There are a number of Toolbars out there in the wild with a nasty sting in the tail for anybody using them to login to Facebook. We’ve seen two of these so far; it’s possible there are more.
Promoted as toolbars that allow you to cheat at popular Zynga games such as Mafia Wars, they appear to be normal at first glance with a collection of links to various websites and other features common to this type of program.
Should the end-user hit the “Facebook” button, however, things start to go wrong very quickly. In testing, what opened up for us wasn’t the real Facebook login screen – it was a verified Facebook Phish.
Taken to apps-facebook-inthemafia(dot)tk, only the anti-phish protection in both IE and Firefox would probably have saved the end-user from entering their details into the fake page. mafiamafiamafiamafia(dot)t35(dot)com was also flagged on Phishtank, and it looks like we arrived just in time to catch the suspicious activity taking place because the t35 URL was deactivated shortly after.
The story doesn’t end there, however – once the above domain went down at around 5:20 GMT, it was around 90 minutes or less before the toolbars were now pointing to a fresh URL!
As you can see from the above screenshot, the toolbars now took end-users to apps-inthemafias-facebook(dot)tk, which was a cover for another t35 URL: mafiawars200uk(dot)t35(dot)com. Again, it wasn’t too long before the domain looked like this:
Currently, the toolbars we have point to the real Facebook URL – the obvious danger is that they could suddenly switch to another fake site and continue harvesting Facebook logins. I’ve reported both Toolbars (which can be created by anyone through this Community Toolbar form) to Conduit, and hopefully action will be taken shortly. If we see any new phish pages linked to, I’ll update this entry.
For now, some handy tips:
1) If you install a toolbar from the ourtoolbar(dot)com domain, pay attention to what kind of toolbar it is. Does it promise “cheats” for Zynga games? If so, you might want to avoid logging into Facebook by clicking buttons on the toolbar itself.

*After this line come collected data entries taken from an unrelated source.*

In experiments on PbS (Fm-3m), the highest zone-centre phonon is 65 cm⁻¹ (at 300 K). PbS [P63mc] was studied in DFT-LDA (remark: without LO-TO splitting), where its highest-frequency Γ mode without LO–TO splitting equals 246 cm-1.
Within GFN1-xTB (tight binding), CuPt-ordered GaP0.5As0.5 (remark: without LO-TO splitting) is found to have a highest-frequency Γ mode without LO–TO splitting of 303 cm-1.
Na6PBi [P-6m2] was studied in SevenNet-0 (machine-learned potential) (remark: without LO-TO splitting), where its highest-frequency Γ mode without LO–TO splitting equals 189 cm-1.
Within GGA-PBE, Y2O2Se [P-3m1] (+1% uniaxial strain along [0001]) (remark: without LO-TO splitting) is found to have a highest-frequency Γ mode without LO–TO splitting of 441 cm-1.
Within GGA-PBEsol, ordered PbSe0.5Te0.5 [R3m] (remark: without LO-TO splitting) is found to have a highest-frequency Γ mode without LO–TO splitting of 152 cm-1.
TiAl (titanium aluminide) [P-6m2] ((0001) in-plane biaxial strain of +1%) was studied in DFT-LDA (remark: without LO-TO splitting), where its highest-frequency Γ mode without LO–TO splitting equals 350 cm-1.
In the lab, Al4C3 (R-3m) shows a highest zone-centre phonon of 864 cm⁻¹ (the highest of six Raman-active modes, at room temperature, by Raman spectroscopy, on a powder). Within GGA-PBEsol, rhombohedral aluminium carbide ((0001) in-plane biaxial strain of +1.5%) (remark: without LO-TO splitting) is found to have a highest-frequency Γ mode without LO–TO splitting of 860 cm-1.
CsCl-type RuSc (uniaxially strained by +3% along [110], zero transverse strain) was studied in GGA-PBE (remark: without LO-TO splitting), where its highest-frequency Γ mode without LO–TO splitting equals 203 cm-1.
As measured, Si0.5Ge0.5 (diamond-type random alloy, Fd-3m) has a highest zone-centre phonon of 490 cm⁻¹ (film, 300 K, Raman scattering). SiGe [Pmm2] (+3% biaxial strain in the (001) plane, other dimensions held) was studied in DFT-LDA (remark: without LO-TO splitting), where its highest-frequency Γ mode without LO–TO splitting equals 444 cm-1.
SrHfS3 (strontium hafnium sulfide) [Pm-3m] was studied in GGA-PBEsol (remark: without LO-TO splitting), where its highest-frequency Γ mode without LO–TO splitting equals 365 cm-1.
Within SevenNet-0 (machine-learned potential), MgZr2O5 (magnesium zirconium oxide) [Cmcm] (remark: without LO-TO splitting) is found to have a highest-frequency Γ mode without LO–TO splitting of 678 cm-1.
In experiments on ZnGeN2 (Pna21), the highest zone-centre phonon is 785.9 cm⁻¹ (single crystal, polarized micro-Raman). Within GGA-PBEsol, ZnGeN2 (zinc germanium nitride) [R-3m] (remark: without LO-TO splitting) is found to have a highest-frequency Γ mode without LO–TO splitting of 626 cm-1.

2) If you do click a Facebook button on one of these toolbars, are you taken to a .tk domain? If so, check at the bottom of the page – the phish page creators are a little lazy, and have left a rather large clue that you’re not on the real Facebook site:
Adverts and a T35 hosting notice – probably a bit of a giveaway (you can also View Source in your browser and confirm you’re on a T35 domain and not Facebook).
We detect this as Trojan.Fbphishbar. Thanks to Adam Thomas from Sunbelt’s Malware Research Team for additional testing.